Any sports fan can attest to the power of the game. It’s an unbridled passion that can unite us. But one act of unity at a Seattle Seahawks preseason game against the Oakland Raiders may remind you just how far a little kindness can go.
Donovan Shaw, 8, was attending the game with teammates from his junior football team, the Benson Bruins, when he noticed a young boy walking around the stands. The staff at the event assured the young boy that his father would be there soon to watch the game with him, but he still had tears in his eyes. The boy’s seats were rather high, and according to Donovan’s mother, Dana Clark, he was afraid of heights.
That’s when Donovan walked up to the boy and invited him to sit with him and his team until his father arrived.
Donovan was quick to take the boy under his wing and help explain the game that he loves. Another Seahawks fan was able to capture the moment, which she shared on Facebook.
“I asked him to sit down because I wanted him to feel better,” Donovan told Seattle Medium. “He didn’t know which one Russell Wilson was, so I showed him where Wilson was and other players.”
Dana wasn’t at the game yet, but when she found out what her son did for another person, she wasn’t surprised, but it did warm her heart. “That’s just how he is,” she told Yahoo Lifestyle. “He loves everyone and just wants to be friends with everyone. He saw a little boy tearing up. … Donovan pulled him down and talked him through it, comforted him for about 20 minutes.”
Donovan more than likely picked up his kindness from his mother. “His heart is always in the right place. I’m similar, I have a soft heart,” she told Yahoo Lifestyle. “I am very proud of him, it was a very mature thing. He’s my baby, he’s my little 8-year-old baby.”

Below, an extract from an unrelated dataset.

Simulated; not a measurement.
{"material": "R-3m Ba₃As₂O₈(0001) on Pnma LaBO₃(011)", "family": "junctions of semiconductors and insulators", "design": {"substrate": "LaBO3", "film": "Ba3As2O8", "fit": 1}, "method": "One abrupt interface between two stoichiometric slabs in vacuum, at 0 K, with the film strained to the substrate. Indices are on the axes of each space group's standard setting. Each crystal was relaxed beforehand in r²SCAN+rVV10 in VASP. The learned potential PET-MAD ranked its faces and endings, and with D3 chose the arrangement, and but for magnetic metals and some other magnets set the film's thinning and inner displacements and each slab's far face, which DFT holds as they are. r²SCAN+rVV10 in our DFT code (PAW, 480 eV, dipole correction) relaxed up to 6 Å on each side of the interface, and the same atoms of each slab alone, for up to three pairs of endings. The values are those of the pair with the highest work of separation less the cost of its two cuts, which is the potential's less what the bare slabs gain in DFT. Band edges are those of the unstrained bulk crystals in HSE06, plus any spin–orbit shift from r²SCAN in VASP, lined up by the atoms' potentials in each slab's middle, and followed to the interface along any field there.", "check_against_measurements": {"summary": "The valence offsets were compared with published measurements on 103 pairs, whatever face was measured, and the conduction offsets on 40, many of them derived from measured gaps. They were 0.91 and 0.93 eV off (root mean square). Half of the valence offsets were within 0.38 eV, but 19 missed by over 1 eV, and the worst by 3.9 eV. Sorted afterwards, those with a face that is said to be made neutral by a partly filled plane, or with a warning of a field, did no better than predicting no change, and those with a gap of over 6 eV were about 1.2 eV off. The work and the dipole are unchecked. About a fifth of the library was added after this comparison: most of its magnets, ordered alloys and semimetals, every crystal of over 24 atoms, and those with Pr, Nd or a noble gas.", "properties": {"valence offset": {"bar": "missed, with a mean error in a change of 0.92 eV, against a bar of 0.35 and 1.76 for predicting no change", "least_change_taken_as_resolved": "0.95 eV"}, "conduction offset": {"bar": "missed, with a mean error in a change of 0.70 eV, against a bar of 0.35 and 1.42 for predicting no change", "least_change_taken_as_resolved": "0.95 eV"}}}, "known_limit": "Our DFT code often warns that a k-mesh, which is shifted off Γ, lacks the crystal's symmetry. For 107 bulk crystals with that warning, the HSE06 gaps were within 0.1 eV of VASP's. Its effect on the slabs is untested.", "warnings": ["Nothing tests how far the two crystals would react in time, or whether this interface could be grown. Other faces, endings or oxygen contents can give very different values."], "substrate": {"formula": "LaBO3", "space_group": "Pnma", "lattice_lengths_A": [5.806, 5.108, 8.235], "face": "(011)", "cells_in_the_ending": 1, "outer_planes_before_relaxing": "La₂O₂, O₄ at 0.7 Å, B₄ at 1.5 Å, O₄ at 2.2 Å", "on_the_relaxed_bare_face": "each element's outermost atom lies at a depth of 0.0 Å for O, 0.2 Å for La and 1.3 Å for B", "hse06_gap_eV": 6.73, "r2scan_rvv10_gap_without_spin_orbit_coupling_eV": 5.33, "spin_orbit_coupling_included": true, "bare_ionisation_energy_eV": 5.91, "bare_electron_affinity_eV": -0.82}, "film": {"formula": "Ba3As2O8", "space_group": "R-3m", "lattice_lengths_A": [5.752, 5.752, 21.204], "face": "(0001)", "cells_in_the_ending": 1, "outer_planes_before_relaxing": "Ba, O₃ at 0.6 Å, As at 1.1 Å, BaO₂ at 2.7 Å", "on_the_relaxed_bare_face": "each element's outermost atom lies at a depth of 0.0 Å for Ba, 0.4 Å for O and 1.0 Å for As", "note": "The lattice lengths are the unstrained crystal's, and the bare levels the strained film's.", "hse06_gap_eV": 6.27, "r2scan_rvv10_gap_without_spin_orbit_coupling_eV": 5.1, "spin_orbit_coupling_included": true, "bare_ionisation_energy_eV": 5.7, "bare_electron_affinity_eV": -0.57}, "fit": "2 cells of Ba₃As₂O₈(0001) on 1 of LaBO₃(011), with [1-210] along [100], in 56.3 Å² and 178 atoms; the film is strained by +0.9% and −2.7% in the plane and +0.8% along its normal", "values": {"valence_offset_eV": 0.02, "conduction_offset_eV": -0.45, "work_of_separation_J_per_m2": 1.08, "shortest_distance_across_A": 2.46, "interface_dipole_eV": -0.19, "alignment": "between types I and II, as the two valence edges are nearly level"}, "standard_errors": {}, "definitions": {"valence_offset_eV": "The film's valence edge less the substrate's.", "conduction_offset_eV": "The film's conduction edge less the substrate's.", "work_of_separation_J_per_m2": "The energy to part the interface into two relaxed slabs, with the film still strained.", "shortest_distance_across_A": "The shortest distance between an atom of the substrate and one of the film.", "interface_dipole_eV": "How far joining raises the film's levels against the substrate's, from where a common vacuum level puts them."}, "search": ["the learned potential PET-MAD, with D3's dispersion, relaxed 32 placings, and has a work of separation of 1.09 J/m² for this one", "LaBO₃ ends, before relaxing and in one cell of its face, in La₂O₂, O₄ at 0.7 Å, B₄ at 1.5 Å, O₄ at 2.2 Å", "Ba₃As₂O₈ ends, before relaxing and in one cell of its face, in Ba, O₃ at 0.6 Å, As at 1.1 Å, BaO₂ at 2.7 Å"], "other_endings": [], "bonding": "shortest distance across 2.46 Å (O–La, the film's atom first); contacts within 1.17 times their covalent radii and 0.7 Å of both atoms' shortest: O–La 3.6 per nm² at 2.46–2.51 Å, Ba–O 10.7 per nm² at 2.76–3.05 Å, Ba–B 3.6 per nm² at 3.22–3.36 Å", "structure": {"cell_A": [[5.806, 0.0, 0.0], [0.0, 9.691, 0.0], [0.0, 0.0, 56.0]], "symbols": "La La O O O O O O B B B B O O O O O O La La La La O O O O O O B B B B O O O O O O La La La La O O O O O O B B B B O O O O O O La La La La O O O O O O B B B B O O O O O O La La La La O O O O O O B B B B O O O O O O La La Ba O O O As O Ba O As O O O Ba Ba O O O As O Ba O As O O O Ba Ba O O O As O Ba O As O O O Ba Ba O O O As O Ba O As O O O Ba Ba O O O As O Ba O As O O O Ba Ba O O O As O Ba O As O O O Ba", "substrate_atoms": 100, "positions_from_the_learned_potential_A": [[1.47, 2.44, 7.35], [1.44, 7.29, 7.35], [0.73, 4.84, 7.18], [2.17, 9.68, 7.18], [3.38, 6.13, 7.92], [5.33, 1.28, 7.92], [3.38, 3.67, 7.95], [5.33, 8.51, 7.95], [3.38, 4.91, 8.54], [5.33, 0.06, 8.54], [2.36, 9.69, 8.52], [0.54, 4.84, 8.52], [2.37, 1.19, 9.23], [0.53, 6.04, 9.23], [2.34, 8.51, 9.26], [0.57, 3.67, 9.26], [5.26, 0.08, 9.94], [3.45, 4.93, 9.94], [4.33, 2.51, 10.03], [4.38, 7.36, 10.02], [1.51, 5.03, 11.46], [1.4, 0.19, 11.46], [0.53, 7.42, 11.6], [2.37, 2.58, 11.6], [3.48, 8.78, 12.15], [5.23, 3.93, 12.15], [3.41, 6.4, 12.23], [5.3, 1.55, 12.23], [3.39, 7.61, 12.87], [5.32, 2.77, 12.87], [2.42, 2.61, 12.97], [0.49, 7.46, 12.97], [2.39, 3.83, 13.61], [0.51, 8.67, 13.61], [2.33, 1.45, 13.69], [0.57, 6.29, 13.69], [5.3, 2.8, 14.25], [3.41, 7.65, 14.25], [4.32, 5.19, 14.37], [4.39, 0.35, 14.37], [1.49, 7.72, 15.81], [1.41, 2.88, 15.81], [0.51, 0.42, 15.94], [2.39, 5.27, 15.94], [3.48, 1.78, 16.49], [5.23, 6.62, 16.49], [3.41, 9.09, 16.57], [5.3, 4.24, 16.57], [3.39, 0.62, 17.21], [5.32, 5.46, 17.21], [2.42, 5.3, 17.31], [0.49, 0.46, 17.31], [2.39, 6.52, 17.95], [0.51, 1.68, 17.95], [2.33, 4.14, 18.03], [0.57, 8.99, 18.03], [5.3, 5.49, 18.59], [3.41, 0.65, 18.59], [4.32, 7.89, 18.72], [4.39, 3.04, 18.72], [1.49, 0.73, 20.15], [1.41, 5.57, 20.15], [0.51, 3.12, 20.28], [2.39, 7.96, 20.28], [3.48, 4.47, 20.83], [5.23, 9.32, 20.83], [3.41, 2.09, 20.91], [5.3, 6.94, 20.91], [3.39, 3.31, 21.56], [5.32, 8.15, 21.56], [2.42, 8.0, 21.65], [0.49, 3.15, 21.65], [2.39, 9.21, 22.29], [0.51, 4.37, 22.29], [2.33, 6.83, 22.37], [0.57, 1.99, 22.37], [5.28, 8.18, 22.93], [3.42, 3.34, 22.93], [4.31, 0.88, 23.05], [4.41, 5.74, 23.07], [1.47, 3.44, 24.5], [1.44, 8.23, 24.51], [0.53, 5.84, 24.64], [2.37, 0.98, 24.61], [3.5, 7.14, 25.24], [5.22, 2.28, 25.15], [3.39, 4.78, 25.27], [5.33, 9.61, 25.22], [3.5, 5.97, 25.96], [5.32, 1.12, 25.89], [2.41, 1.0, 25.99], [0.5, 5.86, 26.04], [2.36, 2.22, 26.62], [0.53, 7.08, 26.65], [2.41, 9.51, 26.67], [0.5, 4.65, 26.69], [5.23, 1.13, 27.25], [3.76, 5.96, 27.3], [4.29, 3.46, 27.2], [4.43, 8.41, 27.25], [2.26, 4.13, 48.82], [0.72, 1.74, 48.35], [3.78, 1.75, 48.36], [5.16, 4.11, 48.4], [5.16, 2.55, 47.77], [2.25, 4.13, 46.35], [2.26, 0.93, 46.27], [5.16, 2.58, 46.07], [2.26, 4.16, 44.65], [3.76, 0.09, 44.09], [0.75, 0.09, 44.09], [2.26, 2.6, 44.05], [5.16, 2.55, 43.51], [2.26, 0.94, 41.84], [3.66, 3.39, 41.25], [0.85, 3.4, 41.25], [5.16, 0.89, 41.3], [2.26, 4.16, 40.67], [2.26, 0.91, 39.25], [5.16, 2.55, 39.11], [5.16, 9.03, 38.98], [2.26, 0.93, 37.55], [0.85, 1.7, 36.97], [3.66, 1.7, 36.97], [2.26, 9.06, 36.92], [2.26, 4.16, 36.38], [5.16, 2.55, 34.72], [3.65, 0.19, 34.03], [0.87, 0.12, 34.12], [2.22, 2.51, 34.23], [2.23, 0.97, 33.53], [4.82, 2.84, 32.11], [2.21, 4.05, 31.97], [2.08, 1.16, 31.86], [4.94, 2.53, 30.47], [3.62, 3.18, 29.6], [0.49, 3.31, 29.79], [5.04, 0.91, 30.08], [1.82, 1.01, 29.16], [5.16, 8.98, 48.82], [3.62, 6.59, 48.35], [0.88, 6.59, 48.36], [2.25, 8.96, 48.4], [2.25, 7.39, 47.77], [5.16, 8.97, 46.35], [5.16, 5.77, 46.27], [2.25, 7.43, 46.07], [5.16, 9.01, 44.65], [0.85, 4.93, 44.09], [3.66, 4.93, 44.09], [5.16, 7.44, 44.05], [2.26, 7.39, 43.51], [5.16, 5.78, 41.84], [0.75, 8.24, 41.25], [3.75, 8.24, 41.25], [2.26, 5.73, 41.3], [5.16, 9.01, 40.67], [5.16, 5.76, 39.25], [2.25, 7.39, 39.11], [2.26, 4.19, 38.98], [5.16, 5.78, 37.55], [3.76, 6.55, 36.97], [0.75, 6.55, 36.97], [5.16, 4.21, 36.92], [5.16, 9.01, 36.38], [2.26, 7.4, 34.72], [0.74, 4.96, 34.14], [3.75, 5.02, 34.04], [5.18, 7.35, 34.26], [5.18, 5.8, 33.57], [2.58, 7.7, 32.08], [5.2, 8.89, 32.01], [5.34, 5.99, 31.9], [2.44, 7.44, 30.43], [1.02, 8.18, 29.84], [3.77, 8.13, 29.6], [2.37, 5.81, 30.04], [5.59, 5.83, 29.34]], "relaxed_positions_A": [[1.47, 2.44, 7.35], [1.44, 7.29, 7.35], [0.73, 4.84, 7.18], [2.17, 9.68, 7.18], [3.38, 6.13, 7.92], [5.33, 1.28, 7.92], [3.38, 3.67, 7.95], [5.33, 8.51, 7.95], [3.38, 4.91, 8.54], [5.33, 0.06, 8.54], [2.36, 9.69, 8.52], [0.54, 4.84, 8.52], [2.37, 1.19, 9.23], [0.53, 6.04, 9.23], [2.34, 8.51, 9.26], [0.57, 3.67, 9.26], [5.26, 0.08, 9.94], [3.45, 4.93, 9.94], [4.33, 2.51, 10.03], [4.38, 7.36, 10.02], [1.51, 5.03, 11.46], [1.4, 0.19, 11.46], [0.53, 7.42, 11.6], [2.37, 2.58, 11.6], [3.48, 8.78, 12.15], [5.23, 3.93, 12.15], [3.41, 6.4, 12.23], [5.3, 1.55, 12.23], [3.39, 7.61, 12.87], [5.32, 2.77, 12.87], [2.42, 2.61, 12.97], [0.49, 7.46, 12.97], [2.39, 3.83, 13.61], [0.51, 8.67, 13.61], [2.33, 1.45, 13.69], [0.57, 6.29, 13.69], [5.3, 2.8, 14.25], [3.41, 7.65, 14.25], [4.32, 5.19, 14.37], [4.39, 0.35, 14.37], [1.49, 7.72, 15.81], [1.41, 2.88, 15.81], [0.51, 0.42, 15.94], [2.39, 5.27, 15.94], [3.48, 1.78, 16.49], [5.23, 6.62, 16.49], [3.41, 9.09, 16.57], [5.3, 4.24, 16.57], [3.39, 0.62, 17.21], [5.32, 5.46, 17.21], [2.42, 5.3, 17.31], [0.49, 0.46, 17.31], [2.39, 6.52, 17.95], [0.51, 1.68, 17.95], [2.33, 4.14, 18.03], [0.57, 8.99, 18.03], [5.3, 5.49, 18.59], [3.41, 0.65, 18.59], [4.32, 7.89, 18.72], [4.39, 3.04, 18.72], [1.49, 0.73, 20.15], [1.41, 5.57, 20.15], [0.51, 3.12, 20.28], [2.39, 7.96, 20.28], [3.48, 4.47, 20.83], [5.23, 9.32, 20.83], [3.41, 2.09, 20.91], [5.3, 6.94, 20.91], [3.39, 3.31, 21.56], [5.32, 8.15, 21.56], [2.42, 8.0, 21.65], [0.49, 3.15, 21.65], [2.39, 9.21, 22.29], [0.51, 4.37, 22.29], [2.33, 6.83, 22.37], [0.57, 1.99, 22.37], [5.29, 8.18, 22.93], [3.42, 3.34, 22.93], [4.31, 0.88, 23.05], [4.4, 5.74, 23.06], [1.47, 3.43, 24.49], [1.43, 8.23, 24.5], [0.52, 5.82, 24.65], [2.38, 0.97, 24.61], [3.5, 7.15, 25.24], [5.22, 2.28, 25.17], [3.38, 4.78, 25.26], [5.34, 9.61, 25.22], [3.49, 5.97, 25.96], [5.32, 1.12, 25.89], [2.4, 1.0, 25.99], [0.5, 5.85, 26.05], [2.35, 2.23, 26.61], [0.53, 7.08, 26.66], [2.4, 9.51, 26.69], [0.5, 4.65, 26.71], [5.23, 1.13, 27.26], [3.76, 5.96, 27.3], [4.29, 3.46, 27.19], [4.42, 8.41, 27.25], [2.26, 4.13, 48.81], [0.72, 1.74, 48.35], [3.78, 1.75, 48.35], [5.16, 4.11, 48.39], [5.16, 2.55, 47.76], [2.25, 4.13, 46.34], [2.26, 0.93, 46.26], [5.15, 2.58, 46.07], [2.26, 4.16, 44.65], [3.76, 0.09, 44.09], [0.75, 0.09, 44.09], [2.26, 2.6, 44.04], [5.16, 2.55, 43.5], [2.26, 0.93, 41.84], [3.66, 3.39, 41.25], [0.85, 3.4, 41.25], [5.16, 0.89, 41.29], [2.25, 4.16, 40.67], [2.26, 0.91, 39.24], [5.16, 2.55, 39.1], [5.16, 9.03, 38.97], [2.26, 0.93, 37.54], [0.85, 1.7, 36.96], [3.66, 1.7, 36.96], [2.26, 9.06, 36.92], [2.26, 4.16, 36.37], [5.16, 2.55, 34.71], [3.65, 0.18, 34.04], [0.88, 0.12, 34.12], [2.22, 2.51, 34.23], [2.23, 0.96, 33.53], [4.81, 2.84, 32.12], [2.2, 4.05, 31.97], [2.07, 1.16, 31.86], [4.94, 2.53, 30.47], [3.62, 3.18, 29.6], [0.49, 3.31, 29.81], [5.04, 0.91, 30.09], [1.81, 1.01, 29.15], [5.16, 8.98, 48.81], [3.62, 6.59, 48.35], [0.88, 6.59, 48.35], [2.25, 8.96, 48.39], [2.25, 7.39, 47.76], [5.16, 8.97, 46.34], [5.16, 5.77, 46.26], [2.25, 7.43, 46.07], [5.16, 9.01, 44.65], [0.85, 4.93, 44.09], [3.66, 4.93, 44.09], [5.16, 7.44, 44.04], [2.26, 7.39, 43.5], [5.16, 5.78, 41.84], [0.75, 8.24, 41.25], [3.75, 8.24, 41.25], [2.26, 5.73, 41.29], [5.16, 9.01, 40.67], [5.16, 5.76, 39.24], [2.25, 7.39, 39.1], [2.26, 4.19, 38.97], [5.16, 5.78, 37.54], [3.76, 6.55, 36.96], [0.75, 6.55, 36.96], [5.16, 4.21, 36.92], [5.16, 9.01, 36.37], [2.26, 7.4, 34.71], [0.73, 4.96, 34.14], [3.76, 5.02, 34.05], [5.19, 7.35, 34.26], [5.18, 5.8, 33.58], [2.58, 7.71, 32.09], [5.21, 8.89, 32.01], [5.34, 5.98, 31.91], [2.44, 7.44, 30.43], [1.03, 8.18, 29.85], [3.77, 8.14, 29.61], [2.39, 5.81, 30.06], [5.61, 5.83, 29.34]], "largest_force_eV_per_A": 0.01}, "run_times": ["structure search with the learned potential PET-MAD and D3 (178 atoms): 319 s on 16 vCPUs (Intel Xeon).", "r²SCAN+rVV10 potentials and edges of a bulk crystal in our DFT code, 2 runs (13 to 20 atoms): 8 to 9 s each on 16 vCPUs (AMD EPYC).", "HSE06 band edges of a bulk crystal in our DFT code, 2 runs (13 to 20 atoms): 14 to 15 s each on 16 vCPUs (AMD EPYC).", "r²SCAN+rVV10 relaxation of a slab in our DFT code, 3 runs (78 to 178 atoms): 87 to 506 s each on 16 vCPUs (AMD EPYC).", "r²SCAN+rVV10 single point of a slab in our DFT code, 3 runs (78 to 178 atoms): 43 to 309 s each on 16 vCPUs (AMD EPYC, Intel Xeon)."]}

Dana said that her son, now a third-grader, used to ask her why she would stop and speak to people she didn’t even know. She told him, “It does not cost you anything to be nice to someone. As a matter of fact, it will make you feel good to make other people feel good.”
Donovan shared that wisdom with the other young boy at the game. “I told him it was going to be OK because you should help people when they’re sad,” he said.
The Seahawks are honoring Donovan’s act by giving him two sideline passes to an upcoming game against the Rams, but he didn’t realize befriending another child would garner that type of praise.
“It is just in him, he wasn’t even aware of what he did,” Joyce Clark, Donovan’s grandmother, told Seattle Medium. “He just did it because it’s in his heart.”